What wide eyed pursed lips questions should I aim to avoid?  

Maybe, "Oh, that is how you're raising your children? Interesting."

Endure to the end right?


  1. Endure to the end. Exactly. When we moved to Jeremy's home ward for a summer pretty much every person we met asked when we were going to have children (our 2nd anniversary was that summer). I started our smiling sweetly and say, "Eventually," but by the end of the summer I told them, "When everyone stops asking!" The only good thing about this is that it is teaching you patience, which is the first attribute I had to "re-learn" as a parent. Good luck!

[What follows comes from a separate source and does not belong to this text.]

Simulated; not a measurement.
{"formula": "CoBr2", "space_group": "P-3m1", "property": "the electronic and static permittivities, Born charges and optical vibrations at Γ", "method": {"name": "the dielectric response, starting from the crystal as relaxed in HSE06+D3", "program": "our DFT code", "run_in": "HSE06+D3", "as_run": ["Our DFT code calculated the response to a field and the vibrations at Γ by perturbation theory in HSE06+D3, for the relaxed crystal, in its magnetic order. The force constants come from a coarser k-mesh than usual, on which soft polar vibrations come out too soft."], "by_quantity": ["birefringence: HSE06+D3, of the electrons alone, at long wavelengths; in size", "refractive index: HSE06+D3, of the electrons alone, at long wavelengths"], "in_general": "Perturbation theory gives the electronic permittivity and, except in most magnets, the Born charges. Where it can't take the ground state's functional, another stands in. Harmonic vibrations give the ions' part. Against measurements, r²SCAN's electronic permittivity was typically 5% off (HSE06's 2%), at worst 31% high or 66% low, and the top frequency 3%. Across 120 crystals, r²SCAN's static permittivity was typically 4% off below 20, and 21% above. Our DFT code gives the electrons' response and force constants. A repeat uses VASP. Our own scripts take slopes where runs give only forces or Berry phases, impose symmetry and sum rules, find the modes, and apply Gonze and Lee's formulas."}, "notes": ["Our DFT code calculated the response to a field and the vibrations at Γ by perturbation theory in HSE06+D3, for the relaxed crystal, in its magnetic order. The force constants come from a coarser k-mesh than usual, on which soft polar vibrations come out too soft."], "caution": "Some of these results are doubtful; see the notes after them.", "values": {"electronic_permittivity": 4.14, "static_permittivity": 6.2, "refractive_index": 2.035, "birefringence": 0.2, "lowest_optical_vibration_at_Γ_in_cm⁻¹": 104, "highest_vibration_at_Γ_without_the_longitudinal_shift_in_cm⁻¹": 207, "highest_vibration_at_Γ_with_the_longitudinal_shift_in_cm⁻¹": 228}, "structure": {"cell": {"a": 3.716, "c": 5.997}, "sites": [["Co", "1a", 0, 0, 0], ["Br", "2d", "1/3", "2/3", 0.2384]], "relaxed_in": "HSE06+D3", "starting_structure": "a calculated one from the Materials Project"}, "notes_on_the_results": {"notes": ["Electronic permittivity ε∞, with the ions held: 4.41 in the plane of a and b and 3.61 along c, with a mean of 4.14. Well below the gap and above the vibrations, the mean gives a refractive index of 2.035, and the birefringence is 0.200, with the lower index for a field along c.", "Born charges in e, as means over directions: Co +2.01 (principal values +1.33, +2.36 and +2.36), Br −1.01 (principal values −1.18, −1.18 and −0.67).", "Static permittivity, with the ions free and the cell held: 7.18 in the plane of a and b and 4.27 along c, with a mean of 6.21. Of the 2.06 that the ions add to the mean, 1.84 comes from the vibration at 179 cm⁻¹ (kinetic energy 73% Co and 27% Br) and 0.22 from that at 207 cm⁻¹ (73% Co and 27% Br). The polar vibrations' mean frequency, weighted by what each adds and taken over inverse squares, is 181 cm⁻¹.", "Optical vibrations at Γ, without the longitudinal shift, in cm⁻¹: 104 (×2), 166, 179* (×2), 207*. Those marked * are infrared-active. The lowest one's kinetic energy is 100% Br, and the highest one's 73% Co and 27% Br. With the field that a long polar wave brings, the highest frequency in any direction is 228 cm⁻¹."], "on_the_method": {"caveats": ["D3's coefficients change steeply with this crystal's size, which may have given it a false cell, energy, modulus or magnetic order."]}}, "run_times": {"this_calculation": ["Our DFT code, HSE06+D3 DFPT Γ-point phonons with their ground state (6 atoms, 72 k-points, spin-polarised): 7.5 min on 32 vCPUs (AMD EPYC).", "Our DFT code, HSE06 single point (6 atoms, 36 k-points, spin-polarised): 19 s on 16 vCPUs (Intel Xeon).", "Our DFT code, HSE06 DFPT permittivity and Born charges with their ground state (6 atoms, 36 k-points, spin-polarised): 5.1 min on 16 vCPUs (Intel Xeon).", "Our DFT code, HSE06 DFPT permittivity and Born charges with their ground state (6 atoms, 144 k-points, 192-point k-mesh for the field's response in a reduced basis, 1,600-point k-mesh for the sum of the electric susceptibility, 4×4×4 k-mesh for the exact exchange in that response, spin-polarised): 42 min on 32 vCPUs (AMD EPYC).", "Together these used 28 vCPU-hours."]}}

  2. Oh my gosh isn't that the worst!! I never ask anyone when they are getting married or having children is such a rude thing to ask. I feel your pain!

  3. I totally know what you're talking about. Scott and I dated for almost a year and a half before getting married and we've been married for over two years and our dogs are our kids...People look at you weird when you say that. I definitely agree with your sister about it being rude to ask that question. Not everyone can just pop one out after the other without any issues. I'm glad I'm not the only one!

    1. Totally tried to talk Mitch into getting me a puppy for our anniversary. Didn't work…lol

    2. Mitch should totally get you a puppy!

  4. Geeez. I'm glad I haven't asked you that! Well said!!!

  5. Jared & Julie ZontsJune 15, 2012 at 12:27 AM

    You should see the remarks we get for being married for 5 years and still aren't having children.... ;-)
    We know how you feel.

  6. I was married for 4 years before we had our first child, and it annoyed me to be asked all the time too. I understand and I feel the same way you do. It is personal. Just enjoy all the time you two have together with just the two of you!

  7. This is very reminiscent of some conversations we've had ;) And you know it only gets better after you have children with the questions and comments. Good ole nosy Mormons :) And happy anniversary! Have any fun plans?